In the evenings when they went home, we used the trenches for playing cowboys and Indians and Hide-and-Seek.
One would count up to a hundred and we would hide in the newly built bunkers and then towards the end of the summer a big digger arrived and filled the trench in.
It turned out it was the sewer pipes for the second phase of Dr Mcginley Road housing estate.
Spokes on a wheel
I know you never would get away with any of that now, but back then the community were the spokes in the business wheel that was Letterkenny.
Sitting in traffic jam after traffic jam this week makes me think how disconnected Letterkenny has become from itself.
Who, what or where is the hub of this town anymore?

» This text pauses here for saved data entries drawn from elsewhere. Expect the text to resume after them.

Computed values

Task: estimate the revTPSS result for CaPd$_2$As$_2$ (I4/mmm, tetragonal).
Answer: density of states within about 0.2 eV of the Fermi level 0.380 states/eV per atom

Q: What does AM05 give for a sheet of W2ReS6?
A: The density of states within about 0.2 eV of the Fermi level is 0.495 states/eV per atom.

Task: estimate the GGA-PBE result for Ba2ZrNbO6 (P4/mmm) (-1.5% uniaxial strain along [001]).
Answer: density of states within about 0.2 eV of the Fermi level 0.226 states/eV per atom, energy relative to the unstrained cell 2.831 meV/atom and uniaxial stress, positive in tension -4.079 GPa

Q: What does LDA+SOC give for molybdenum monocarbide (MoC) (F-43m, cubic) (fixed TaC cell)?
A: The density of states within about 0.2 eV of the Fermi level is 0.687 states/eV per atom.

Task: estimate the rev-vdW-DF2 result for TiWCP (R3m, rhombohedral) ((10-10) biaxial strain, ε = +3.6%).
Answer: density of states within about 0.2 eV of the Fermi level 0.580 states/eV per atom and mean Fermi velocity 3.564 10⁵ m/s

Q: What does DFT-LDA give for Fe$_2$Co$_3$Ni$_3$ (Pmmm, orthorhombic)?
A: The density of states within about 0.2 eV of the Fermi level is 0.950 states/eV per atom, the spin polarisation near the Fermi level is -30.40 % and the largest spin moment on one atom is 2.481 μB.

Task: estimate the GGA-PBE result for PtPdSi2 (Pmc21) (+1.5% shear strain between [010] and [100]).
Answer: density of states within about 0.2 eV of the Fermi level 0.256 states/eV per atom, energy relative to the unstrained cell 0.790 meV/atom and shear stress 1.126 GPa

Q: What does GGA-PBE give for In$_2$Al$_5$ (R-3m, rhombohedral) (+1.2% strain applied along the [11-20] axis)?
A: The density of states within about 0.2 eV of the Fermi level is 0.449 states/eV per atom, the energy relative to the unstrained cell is -1.169 meV/atom and the uniaxial stress, positive in tension is 0.506 GPa.

Q: What does GGA-PBE give for platinum (Pt) (Fm-3m, cubic)?
A: The density of states within about 0.2 eV of the Fermi level is 1.884 states/eV per atom, the mean Fermi velocity is 4.086 10⁵ m/s, the shear modulus (Hill average) is 51.83 GPa, the Young's modulus (Hill average) is 145.3 GPa, the elastic constant C11 is 301.0 GPa and the elastic constant C12 is 218.9 GPa.
Experimentally, Pt (Fm-3m) has a shear modulus of 62 GPa, a Young's modulus of 168 GPa (fcc), a C11 of 346.7 GPa (cubic, single crystal) and a C12 of 251 GPa (fcc).

Task: estimate the WC result for ordered Hf$_{0.5}$Ti$_{0.5}$Si (Pmn2$_1$, orthorhombic).
Answer: density of states within about 0.2 eV of the Fermi level 0.270 states/eV per atom

Q: What does GGA-PBE give for ordered Si$_{0.125}$Ge$_{0.875}$ (Cm, monoclinic) (external pressure of 4 GPa)?
A: The density of states within about 0.2 eV of the Fermi level is 0.021 states/eV per atom.

Task: estimate the GGA-PBEsol result for barium monogermanide (BaGe) (Cmcm, orthorhombic).
Answer: density of states within about 0.2 eV of the Fermi level 0.356 states/eV per atom

Q: What does PW91 give for fcc elemental tin (-2.4% strain applied along the [111] axis)?
A: The density of states within about 0.2 eV of the Fermi level is 0.529 states/eV per atom and the mean Fermi velocity is 14.90 10⁵ m/s.

Q: What does AM05 give for ordered Ni$_3$Ga$_{0.5}$Al$_{0.5}$ (P4/mmm, tetragonal) (external pressure of 4.5 GPa) (remark: doubtful: the average over energy may be far from the value at the Fermi level itself, and can even change the other way)?
A: The density of states within about 0.2 eV of the Fermi level is 1.019 states/eV per atom.

Q: What does DFT-LDA give for niobium metal (Nb) (Im-3m, cubic)?
A: The density of states within about 0.2 eV of the Fermi level is 1.467 states/eV per atom and the mean Fermi velocity is 5.785 10⁵ m/s.

Task: estimate the GGA-PBE result for an ultrathin sheet of NaTa$_2$S$_4$.
Answer: density of states within about 0.2 eV of the Fermi level 0.341 states/eV per atom

Task: estimate the r2SCAN meta-GGA result for CoCuAl (P3m1).
Answer: density of states within about 0.2 eV of the Fermi level 0.393 states/eV per atom, mean Fermi velocity 4.783 10⁵ m/s, spin polarisation near the Fermi level -6.65 % and largest spin moment on one atom 1.479 μB

Task: estimate the r2SCAN meta-GGA result for WZrS4 (P-6m2) (remark: doubtful: the k-mesh, or the interpolation on it, may be too coarse).
Answer: density of states within about 0.2 eV of the Fermi level 0.159 states/eV per atom

Task: estimate the GGA-PBE result for an ultrathin sheet of TaMoTe$_4$.
Answer: density of states within about 0.2 eV of the Fermi level 0.730 states/eV per atom

Task: estimate the GGA-PBE result for TiTaNb2 (Pmmm).
Answer: density of states within about 0.2 eV of the Fermi level 1.680 states/eV per atom and mean Fermi velocity 3.969 10⁵ m/s

Task: estimate the DFT-LDA result for TaPtS$_4$ (P2/m, monoclinic) (external pressure of 1.5 GPa).
Answer: density of states within about 0.2 eV of the Fermi level 0.539 states/eV per atom

Task: estimate the r2SCAN meta-GGA result for vanadium(IV) sulfide (VS$_2$) (Pnnm, orthorhombic).
Answer: density of states within about 0.2 eV of the Fermi level 0.237 states/eV per atom, spin polarisation near the Fermi level 72.31 % and largest spin moment on one atom 1.390 μB

Task: estimate the GGA-PBE result for TaMoCo3Ni3 (Pm) (-2.25% biaxial strain in the (001) plane, other dimensions held).
Answer: density of states within about 0.2 eV of the Fermi level 0.629 states/eV per atom, energy relative to the unstrained cell 23.22 meV/atom and mean in-plane stress, positive in tension -14.47 GPa

Task: estimate the GGA-PBE result for Ba$_2$VRuO$_6$ (P4/mmm, tetragonal) (+2.4% shear deformation between [100] and [001]).
Answer: density of states within about 0.2 eV of the Fermi level 0.340 states/eV per atom, largest spin moment on one atom 0.750 μB, energy relative to the unstrained cell 2.320 meV/atom and shear stress 2.418 GPa

Task: estimate the vdW-DF-cx result for TiVCl6 (P-31m) (-0.8% uniaxial strain along [0001]).
Answer: density of states within about 0.2 eV of the Fermi level 0.680 states/eV per atom, spin polarisation near the Fermi level 75.15 % and largest spin moment on one atom 1.797 μB

Q: What does PBE+D3(BJ) give for Al$_2$AsN (P4/mmm, tetragonal) (-1.5% strain applied along the [100] axis)?
A: The density of states within about 0.2 eV of the Fermi level is 0.167 states/eV per atom, the mean Fermi velocity is 3.984 10⁵ m/s, the energy relative to the unstrained cell is 1.666 meV/atom and the uniaxial stress, positive in tension is -2.706 GPa.

Task: estimate the r2SCAN+rVV10 result for Ni$_3$Cu$_3$Ge$_2$ (R3m, rhombohedral) (external pressure of 3 GPa).
Answer: density of states within about 0.2 eV of the Fermi level 0.443 states/eV per atom

Task: estimate the r2SCAN+rVV10 result for TiMo$_3$N$_4$ (P2/m, monoclinic) ((100) biaxial strain, ε = -2.4%).
Answer: density of states within about 0.2 eV of the Fermi level 0.426 states/eV per atom

Q: What does GGA-PBEsol give for NbTiSi$_2$ (Cmmm, orthorhombic)?
A: The density of states within about 0.2 eV of the Fermi level is 0.552 states/eV per atom.

Task: estimate the GGA-PBEsol result for Mn$_2$NiCuSb$_2$ (R3m, rhombohedral) (+0.8% strain applied along the [0001] axis).
Answer: density of states within about 0.2 eV of the Fermi level 0.391 states/eV per atom, spin polarisation near the Fermi level -3.90 %, largest spin moment on one atom 3.858 μB, energy relative to the unstrained cell 0.402 meV/atom and uniaxial stress, positive in tension 1.040 GPa

Q: What does r2SCAN meta-GGA give for PtCu$_5$ (Cmmm, orthorhombic)?
A: The density of states within about 0.2 eV of the Fermi level is 0.292 states/eV per atom.

Q: What does r2SCAN meta-GGA give for ordered Hf$_{0.5}$Ti$_{0.5}$C (Pmmn, orthorhombic)?
A: The density of states within about 0.2 eV of the Fermi level is 0.129 states/eV per atom.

The drive to expand and extend the boundaries without getting a chance to put a proper structure in place and finish plans for link roads which are included in roundabouts that now sit idle going nowhere.
Letterkenny is hard to get through at the best of times even without any roadworks.
They arteries in Letterkenny are smaller than the flow that is being forced through them morning noon and night.
The hub in Letterkenny has too few spokes connecting it with the rim on the outside.
And even the late Joe Harkin could have told you that a hub had to be connected and balanced with the rim in order to keep the rim true.
Wheel builders like Joe Harkin knew the connection with the hub. Its spokes and the rim needed to be balanced in order for a wheel to run straight and true.
Overnighting a single spoke can kink the wheel and in the case of Letterkenny’s traffic, too few spokes in the shape of unfinished link roads are the problems faced with traffic in Letterkenny.